Thrips are also starting to show up in soybeans, especially those areas that did not get much rain recently. Again, these infestations rarely warrant control, except when plants are showing signs of stress. Thresholds exist in other jurisdictions but usually apply for earlier season infestations. If over 75% of the trifoliates show damage and each leaf has an average of 8 thrips or more, treatment may be advisable. HOWEVER, a spray for thrips at this time could cause a flare up of spider mites or soybean aphids because it kills their natural enemies. Both pests, in my opinion, are much greater concerns than thrips. So before deciding to spray, assess plants for the presence of aphids and mites too. A good rain in infested fields should enable the plants to outgrow any thrips infestation.

⁂

= What to do =
1) In the passage on thrips in soybeans, what average number of thrips per leaf, together with damage on over 75% of the trifoliates, may make treatment advisable?
2) List every pest named in the passage on thrips in soybeans.

⁂

Estimated by a model fitted to DFT

Cu6Sn5 (001) on an Y3Ge5 (011) substrate | surrogate r²SCAN+rVV10 | work of separation W_sep: 1.6 J m⁻²
Ni3S2 (10-11) on a Ba3P2O8 (0001) substrate | surrogate r²SCAN+rVV10 (remark: this method failed a lab check: work of separation) | work of separation W_sep: 0.4 J m⁻²
SrBi2O4 (100) on a Cu2SiS3 (010) substrate | surrogate r²SCAN+rVV10 | work of separation W_sep: 0.3 J m⁻²
β-Co (111) on a KSnAs (10-10) substrate | surrogate r²SCAN+rVV10 (remark: this method failed a lab check: work of separation) | work of separation W_sep: 1.4 J m⁻²
ZnO2H2 (001) on a LiZnN (110) substrate | surrogate r²SCAN+rVV10 | work of separation W_sep: 1.7 J m⁻²
P63/mmc Hf2S(0001) on Pnnm Pd2B(101) | surrogate r²SCAN+rVV10 | work of separation W_sep: 4.3 J m⁻²
orthorhombic CaSnO3 (100) on a Rb2S (110) substrate | surrogate r²SCAN+rVV10 | work of separation W_sep: 1 J m⁻²
CaMg2N2 (0001) on an InN (0001)A substrate | surrogate r²SCAN+rVV10 | work of separation W_sep: 2.3 J m⁻²
HfTe5 (021) on a Ta3AlC2 (0001) substrate | surrogate r²SCAN+rVV10 | work of separation W_sep: 2.3 J m⁻²
Ba2ZnSb2 (010) on a ScN (100) substrate | surrogate r²SCAN+rVV10 | work of separation W_sep: 0.6 J m⁻²
TiSb2 (110) on a CuScO2 (10-10) substrate | surrogate r²SCAN+rVV10 (remark: this method failed a lab check: work of separation) | work of separation W_sep: 1.3 J m⁻²
InPO4 (001) on a SnS (100) substrate | surrogate r²SCAN+rVV10 | work of separation W_sep: 0.8 J m⁻²
Pt3Te4 (0001) on a MgBe2N2 (0001) substrate | surrogate r²SCAN+rVV10 (remark: this method failed a lab check: work of separation) | work of separation W_sep: 0.4 J m⁻²
TiAl (001) on a TbHg (110) substrate | surrogate r²SCAN+rVV10 | work of separation W_sep: 3.1 J m⁻²
Nb2Se (100) on a V (100) substrate | surrogate r²SCAN+rVV10 | work of separation W_sep: 2.9 J m⁻²
P42/mnm TaO2(101) on Pbcn MgNb2O6(100) | surrogate r²SCAN+rVV10 (remark: this method failed a lab check: work of separation) | work of separation W_sep: 1.6 J m⁻²
La2BiO2 (101) on a Ta (110) substrate | surrogate r²SCAN+rVV10 | work of separation W_sep: 2.4 J m⁻²
RbBr (100) on a BiOCl (001) substrate | surrogate r²SCAN+rVV10 | work of separation W_sep: 0.2 J m⁻²
P63/mmc Be(0001) on Fm-3m ThP(100) | surrogate r²SCAN+rVV10 | work of separation W_sep: 1.7 J m⁻²
Li (110)/RhSi (110) | surrogate r²SCAN+rVV10 (remark: this method has passed no lab check, and failed one on pairs that react) | work of separation W_sep: 2.4 J m⁻²
Fd-3m ZnAl2O4(110) on Immm RbO(001) | surrogate r²SCAN+rVV10 | work of separation W_sep: 0.6 J m⁻²
R-3 ZnGeO3(0001) on Fm-3m Li2O(111) | surrogate r²SCAN+rVV10 | work of separation W_sep: 1.2 J m⁻²
Pm-3m LuPd(111) on Pm-3m RuAl(110) | surrogate r²SCAN+rVV10 | work of separation W_sep: 3.4 J m⁻²
VTc (111) on a hexagonal NbN (10-11) substrate | surrogate r²SCAN+rVV10 | work of separation W_sep: 4.8 J m⁻²
Pm-3m YAg(111) on P-3m1 Nd2O2S(0001) | surrogate r²SCAN+rVV10 (remark: this method failed a lab check: work of separation) | work of separation W_sep: 1.4 J m⁻²
I4/m Ti5Se4(110) on I-4 BAsO4(100) | surrogate r²SCAN+rVV10 (remark: this method failed a lab check: work of separation) | work of separation W_sep: 0.7 J m⁻²
IrGe4 (0001) on a TiSe2 (0001) substrate | surrogate r²SCAN+rVV10 | work of separation W_sep: 1 J m⁻²
YbIn (110) on a ScNi2 (111) substrate | surrogate r²SCAN+rVV10 | work of separation W_sep: 2.8 J m⁻²
ZrPtGe (001) on a TaN (10-10) [P-6m2] substrate | surrogate r²SCAN+rVV10 | work of separation W_sep: 1.9 J m⁻²
Pm-3m HoRh(110) on I-42d AgAlTe2(101) | surrogate r²SCAN+rVV10 (remark: this method failed a lab check: work of separation) | work of separation W_sep: 1.6 J m⁻²
Os (0001)/Pd2Si (10−11) | surrogate r²SCAN+rVV10 (remark: this method has passed no lab check, and failed one on pairs that react) | work of separation W_sep: 3.6 J m⁻²
Nb2GaC (0001) on a TiSe2 (0001) substrate | surrogate r²SCAN+rVV10 | work of separation W_sep: 2.6 J m⁻²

Estimated by a model fitted to DFT

## monoclinic HfO2, niobium replacing a hafnium atom paired with interstitial chromium
estimated HSE06 results
binding energy (positive if they attract) (Fermi level at mid-gap): -0.06 eV

## 4H-SiC, Cl_C-N_C pair
estimated HSE06 results
binding energy (positive if they attract) (Cl_C(+2) + N_C(+1) → Cl_C–N_C(+3)): -0.68 eV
Estimated by a model fitted to DFT

La(111)/Si3N4(0001) (β-silicon nitride type) stack / estimated r2SCAN+rVV10 (remark: this method failed its lab check) / interfacial cleavage energy 2.81 J m-2
P6/mmm YbSi2(10-11) on Cc Cu2SiSe3(010) / estimated r2SCAN+rVV10 (remark: this method failed a lab check: work of separation) / work of separation (WoS) 1.2 J m-2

Machine-learning estimates, not calculations

compound  functional  remark  work of separation [J/m²]
body-centered cubic sodium(110)/orthorhombic strontium stannate (010) junction  estimated r2SCAN+rVV10  this method failed a lab check: work of separation  1.87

Machine-learning estimates, not calculations

compound, method, remark, separation work [J/m2]
Co₂Si (101) on top of GeSb₂Te₄ (0001), estimated r²SCAN+rVV10, this method failed a lab check: work of separation, 1.69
Estimated by a model fitted to DFT

We ran ML-estimated HSE06 on P on C's site next to S on Si's site in 4H-SiC in P63mc and found that its association energy (energy released on pairing) for neutral defects is 1.12 eV.
We ran ML-HSE06 on a Be substitutional on Hf paired with a Zr substitutional on Hf (BeHf–ZrHf) in ferroelectric orthorhombic HfO2 and found that its association energy (energy released on pairing) for (Be_Hf–Zr_Hf)′′ formed from Be_Hf′′ + Zr_Hf× is 0.12 eV.
We ran estimated HSE06 on a P substitutional on N paired with a Cr interstitial (P_N–Cr_i) in wurtzite GaN in P63mc and found that its association energy (energy released on pairing) for (P_N–Cr_i)× formed from P_N× + Cr_i× is 0.38 eV.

Estimated by a model fitted to DFT

Task: estimate the ML-estimated r²SCAN+rVV10 result for Zr<sub>5</sub>Te<sub>4</sub> (100) on AlInN<sub>2</sub> (100) [wurtzite (11-20)] (remark: this method failed a lab check: work of separation).
Answer: interfacial work of separation 0.69 J/m2

Q: What does ML-estimated r²SCAN+rVV10 give for CoSn<sub>2</sub> (110) on LuIr<sub>2</sub> (111)?
A: The interfacial work of separation is 3.3 J/m2.

Task: estimate the ML-estimated r²SCAN+rVV10 result for YbSi<sub>2</sub> (11-20) on PdGe (011).
Answer: interfacial work of separation 1.72 J/m2

Q: What does ML-estimated r²SCAN+rVV10 give for Cr<sub>5</sub>B<sub>3</sub> (112) on AuSn (0001)?
A: The interfacial work of separation is 3.31 J/m2.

Neither calculated nor measured, every value below is a machine-learned model's estimate of what the named method would find. Some random noise has been added.

For a system consisting of the nearest-neighbour configuration of the Ag_i defect and an interstitial Nb atom in SiGe, ordered as zinc blende (the real alloy is random), the estimated HSE06 pair binding energy (energy of the isolated neutral defects minus that of the neutral pair) is about 0.5 eV.
Estimated sequential binding energy (energy with which the preformed neutral cluster holds one further neutral interstitial) for the defect in germanium made by adding F at an interstitial site to the vacancy-centred Te3V cluster (estimated HSE06): 1.9 eV.
Result for a single Na interstitial adjacent to a single Ti interstitial in Si (Fd-3m), estimated HSE06 level, neutral-pair binding energy (positive when the pair is more stable than its separate neutral parts): 1.06 eV.
System: the complex formed when one Fe atom in an interstitial position joins a dopant-vacancy complex of composition Ge4V in Si (remark: all defects neutral); functional: estimated HSE06; interstitial-to-cluster binding energy: 3.6 eV.
If you need the binding energy (separated minus paired, all defects neutral) for Ge (Fd-3m) with vanadium at an interstitial site sitting right next to substitutional H on the Ge site, estimated HSE06 gives 2.2 eV.
The estimated HSE06 result for the incremental binding energy (separate cluster and interstitial minus the combined complex, all neutral) of one W atom in an interstitial position attached to a vacancy decorated with two Ga on adjacent substitutional sites in silicon is about 2.8 eV.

⁂

= Solutions to the problems =
1) An average of 8 thrips or more per leaf.

2) Thrips, spider mites, soybean aphids